Yet, I don’t walk this road alone (Hey Alexa play Boulevard of Broken Dreams by Green Day). I get to share this adventure with my friends, family, and the WILBlog community. I’m excited for the trials, laughter, joy, anguish, dread, happiness, sadness, elation and turmoil to come. In short: I’m excited for life-which is something I couldn’t have said with 100% confidence a year ago. I’m excited, because I get to share it with all of you.

So, if you would like to share something about your corner of the world on this blog, or just want to let me know how you’re doing, write something up and send it to officialwilbblog@gmail.com. I would love to learn and catch up with those that I’ve gotten to know but haven’t talked to in a while. Always look on the bright side of life, everyone.

Signed,

Mitch

Dear Dan

Dear Dan,

I hope the Atlanta weather is treating you nicely, in fact it is probably cooler than it is here in Michigan. We’ve been graced (read: punished) with 90 degree days here in central Michigan, and frankly I don’t know what to do with myself. I am not prepared for this kind of weather. The leaves are changing, but I’m sweating buckets and this disturbs me. As a fellow life long Michigander I’m sure you can relate: THIS IS NOT NORMAL. But whatever WILB, WILB right?

Anyway, now that we’ve gotten the awkward weather small talk out of the way, school is just as you would expect. Long days followed by equally long nights because I didn’t get as much done as I had hoped, and then comes the weekend. That fickle fickle weekend with all of its festivities–and still you don’t get everything done that you wanted to get done. Regardless of that, though, I am doing wonderful (even though there has been some sarcasm preceding this I am being sincere…no really I am).

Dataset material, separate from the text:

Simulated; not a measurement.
{"material": "amorphous Ta₀.₇Zr₀.₃O₂.₃₅ on SiGe", "family": "amorphous insulators on silicon, germanium and other cubic channels", "design": {"channel": "SiGe", "host": "Ta", "guest": "Zr", "share": 0.3, "nitrogen": 0}, "what": "one periodic stack of amorphous Ta₀.₇Zr₀.₃O₂.₃₅ and SiGe(001), with two interfaces", "formula": "Ta24Zr10Ge44O96Si44", "method": "A stack is periodic, with two abrupt interfaces on SiGe(001), and has no native oxide, interlayer, hydrogen or fixed charge. The insulator has just enough extra anions to take the electrons of the faces' cut bonds. The channel is an unstrained, ordered cell of eight atoms, and not a random alloy. The insulator was melted and quenched between the faces by the learned potential PET-MAD, with every mass set to 25 u, under restraints that keep the channel whole, its back bonds free of anions, the anions apart and the film unpolarised. Then r²SCAN relaxed it for up to about eight steps at one k-point, with the channel's inner planes held, and lined up the two sides by the potentials at their atoms. The insulator's edges are medians over 6 cells of the glass alone, which PET-MAD quenched and r²SCAN relaxed. They are from PBE0 with 1/ε∞ of exact exchange, in one snapshot of PET-MAD's zero-point and 300 K vibrations. The channel's edges are HSE06's at r²SCAN's lattice, with the valence edge raised as spin–orbit coupling raises r²SCAN's. The code is our DFT code, but for the channel's lattice and spin–orbit shift and the glass's ε∞, which are VASP's.", "check_against_measurements": {"summary": "This method failed its check, against internal photoemission from one group on 12 channels and photoemission from seven groups on silicon. Between channels, a change in the insulator's conduction edge over the channel's valence edge was 0.68 eV off (root mean square), where 0.5 was allowed and predicting no change gives 0.70. A change of insulator was 0.69 eV off for electrons, against 0.64, and 0.87 for holes, against 0.92. Without silica, both were about twice as far off as predicting no change. Against internal photoemission, the conduction edges of insulators other than silica lay 0.5 eV too low on silicon, on average, and 0.5 eV too high on germanium. Barriers for holes were 0.7 eV too high on average, and Al₂O₃'s and HfO₂'s on silicon 0.9 to 2.3 eV too high. Nine of the alloy channels weren't compared, SiGe among them. The channel's gap, which the barrier for electrons subtracts, is unchecked, as are the density, the permittivity and the bonds.", "properties": {}}, "caveats": ["The potential feels no long-range field, and it sets where the ions near the interface end up, and so the interface's dipole. Melting eight pairs again in r²SCAN moved their mean barriers by up to 0.7 eV, and the standard errors leave that out.", "A stack has a gap if r²SCAN gives it over 0.3 eV at its one k-point. The others are averaged in, and the mean is unsound if they are the majority.", "By our own rule, a cell is partly crystallised if its cations' strongest Bragg peak is over half a perfect crystal's. Glassy ones have 0.15 to 0.4 of it, and some lie between.", "The hybrid's gaps of these glasses can miss those of real films by about 2 eV either way. Silica's is 9.9 eV against a measured 8.9 (Afanas'ev and Stesmans, 2000)."], "this_stack": {"electron_barrier_ev": 0.936, "hole_barrier_ev": 3.73, "r2scan_gap_at_one_k_point_ev": 0.522}, "mean_of_all_stacks": {"electron_barrier_ev": 1.213, "hole_barrier_ev": 3.449, "percent_with_a_gap": 100.0}, "partly_crystallised": false, "strongest_bragg_peak_of_the_cations": 0.227, "mean_atom_of_the_channel_faces": {"bonds_to_insulator_anions": 2.125, "bonds_to_insulator_cations": 0.0, "bonds_along_the_face": 0.0, "share_with_under_four_bonds": 0.062}, "largest_force_left_ev_angstrom": 0.072, "quench_ps": 13.8, "structure_from_learned_potential": {"lattice_angstrom": [[11.106, 0.0, 0.0], [0.0, 11.106, 0.0], [0.0, 0.0, 31.316]], "sites_fractional": [["Si", 0.9158, 0.9891, 0.4709], ["Ge", 0.2664, 0.2591, 0.4328], ["Si", 0.9718, 0.4707, 0.4425], ["Ge", 0.2557, 0.776, 0.4377], ["Si", 0.4732, 0.9686, 0.4426], ["Ge", 0.7489, 0.2809, 0.4372], ["Si", 0.4323, 0.478, 0.4621], ["Ge", 0.7595, 0.7491, 0.4505], ["Si", 0.1151, 0.3752, 0.3967], ["Ge", 0.3814, 0.1095, 0.3947], ["Si", 0.1024, 0.8919, 0.4014], ["Ge", 0.3838, 0.6186, 0.4034], ["Si", 0.6049, 0.3935, 0.3964], ["Ge", 0.8805, 0.1169, 0.406], ["Si", 0.6249, 0.8676, 0.4017], ["Ge", 0.8779, 0.6252, 0.3998], ["Si", 0.999, 0.2419, 0.3559], ["Ge", 0.2395, 0.9935, 0.3539], ["Si", 0.0057, 0.751, 0.356], ["Ge", 0.2473, 0.5033, 0.3558], ["Si", 0.5047, 0.2485, 0.3542], ["Ge", 0.7464, 0.0006, 0.3575], ["Si", 0.5049, 0.7455, 0.3567], ["Ge", 0.7472, 0.502, 0.3544], ["Si", 0.1223, 0.125, 0.3103], ["Ge", 0.3778, 0.375, 0.3103], ["Si", 0.1223, 0.625, 0.3103], ["Ge", 0.3778, 0.875, 0.3103], ["Si", 0.6223, 0.125, 0.3103], ["Ge", 0.8778, 0.375, 0.3103], ["Si", 0.6223, 0.625, 0.3103], ["Ge", 0.8778, 0.875, 0.3103], ["Si", 0.0027, 0.0, 0.266], ["Ge", 0.2472, 0.25, 0.266], ["Si", 0.0027, 0.5, 0.266], ["Ge", 0.2472, 0.75, 0.266], ["Si", 0.5027, 0.0, 0.266], ["Ge", 0.7472, 0.25, 0.266], ["Si", 0.5027, 0.5, 0.266], ["Ge", 0.7472, 0.75, 0.266], ["Si", 0.1223, 0.375, 0.2216], ["Ge", 0.3778, 0.125, 0.2216], ["Si", 0.1223, 0.875, 0.2216], ["Ge", 0.3778, 0.625, 0.2216], ["Si", 0.6223, 0.375, 0.2216], ["Ge", 0.8778, 0.125, 0.2216], ["Si", 0.6223, 0.875, 0.2216], ["Ge", 0.8778, 0.625, 0.2216], ["Si", 0.0027, 0.25, 0.1773], ["Ge", 0.2472, 0.0, 0.1773], ["Si", 0.0027, 0.75, 0.1773], ["Ge", 0.2472, 0.5, 0.1773], ["Si", 0.5027, 0.25, 0.1773], ["Ge", 0.7472, 0.0, 0.1773], ["Si", 0.5027, 0.75, 0.1773], ["Ge", 0.7472, 0.5, 0.1773], ["Si", 0.1223, 0.125, 0.133], ["Ge", 0.3778, 0.375, 0.133], ["Si", 0.1223, 0.625, 0.133], ["Ge", 0.3778, 0.875, 0.133], ["Si", 0.6223, 0.125, 0.133], ["Ge", 0.8778, 0.375, 0.133], ["Si", 0.6223, 0.625, 0.133], ["Ge", 0.8778, 0.875, 0.133], ["Si", 0.0093, 0.9988, 0.0888], ["Ge", 0.2444, 0.2477, 0.0881], ["Si", 0.9972, 0.5088, 0.0902], ["Ge", 0.2484, 0.7467, 0.0854], ["Si", 0.4987, 0.0072, 0.0884], ["Ge", 0.7462, 0.2484, 0.087], ["Si", 0.5019, 0.5036, 0.0882], ["Ge", 0.7403, 0.7503, 0.0869], ["Si", 0.1191, 0.386, 0.0492], ["Ge", 0.3749, 0.1258, 0.0413], ["Si", 0.1154, 0.8741, 0.04], ["Ge", 0.405, 0.6476, 0.0411], ["Si", 0.6153, 0.3735, 0.0427], ["Ge", 0.8991, 0.1348, 0.0462], ["Si", 0.6116, 0.881, 0.0438], ["Ge", 0.876, 0.6293, 0.043], ["Si", 0.9918, 0.2855, 0.0011], ["Ge", 0.2654, 0.9789, 0.9953], ["Si", 0.9641, 0.7759, 0.9962], ["Ge", 0.2647, 0.5029, 0.0101], ["Si", 0.4619, 0.2838, 0.9983], ["Ge", 0.7709, 0.9963, 0.0092], ["Si", 0.5054, 0.86, 0.9784], ["Ge", 0.7684, 0.4771, 0.0003], ["O", 0.0055, 0.2091, 0.7586], ["Zr", 0.6249, 0.3792, 0.5385], ["Ta", 0.1764, 0.562, 0.5175], ["O", 0.3687, 0.8775, 0.4594], ["Ta", 0.6522, 0.0885, 0.5213], ["Ta", 0.6795, 0.3452, 0.8004], ["O", 0.8175, 0.2548, 0.8112], ["O", 0.035, 0.534, 0.7235], ["O", 0.5098, 0.0013, 0.9618], ["Ta", 0.0423, 0.9283, 0.8585], ["O", 0.301, 0.2827, 0.6143], ["O", 0.8941, 0.6774, 0.6074], ["O", 0.4588, 0.0878, 0.878], ["O", 0.6793, 0.2489, 0.4895], ["O", 0.0624, 0.8149, 0.8114], ["O", 0.2247, 0.4654, 0.7569], ["O", 0.6001, 0.7842, 0.7234], ["O", 0.6987, 0.4967, 0.7754], ["O",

The process of finding time to write is still just that, a process. But we are making it work.    Tomorrow is JMC Madhouse which will be exciting, even though I am a little bit nervous. Regardless, I am going to go and I am going to share and it is going to be amazing damnit!

This is the part where we get a little sentimental. I miss your cooking, and just generally your presence in the kitchen. The moving to and fro knowing exactly what your doing next, as if cooking was a chess game and the opponent was the unknowing recipient that will get their queen taken in two turns after having eaten your food and will need a drink and a nap afterward to recover from such an ass kicking (did that chess analogy make sense? Share the piece if you think it didn’t).

I’m sure the folks in Atlanta are loving the food that you grace them with and with all the humor they get to witness without paying a dime (those bastards). Keep doing your think my friend and keep moving forward. The world doesn’t stop for any of us and we shouldn’t stop for the world.

Keep it groovy,

Titchell Mimmerman

P.S. ….and it was good

On Missing Deadlines

Two weeks ago I had a phone call with a friend of the blog and he had challenged me to put out some content before the Open Mic night that I help organize. After he had shared with me some of the stuff he had been working on, I was up to the challenge. Granted this is was in a blissful and optimistic state.

I woke up the next day at around midday and thought about what I would write. Maybe it would be a poem (which I did write later that week but then lost it), maybe I would work on a chapter of that so called ‘book’ that I claim I have (never got to it), or maybe I would write a completely original short story (would the hell do you think you are?). In short: I have not written anything–shocker.

I have effectively lost the challenge that my friend had given me. Seeing as the Open Mic is tomorrow and I have no new content to share I will most likely read some stuff from my blog. And so, I’ve missed a deadline.  A deadline that was about as rigid as a noodle, but a deadline nonetheless.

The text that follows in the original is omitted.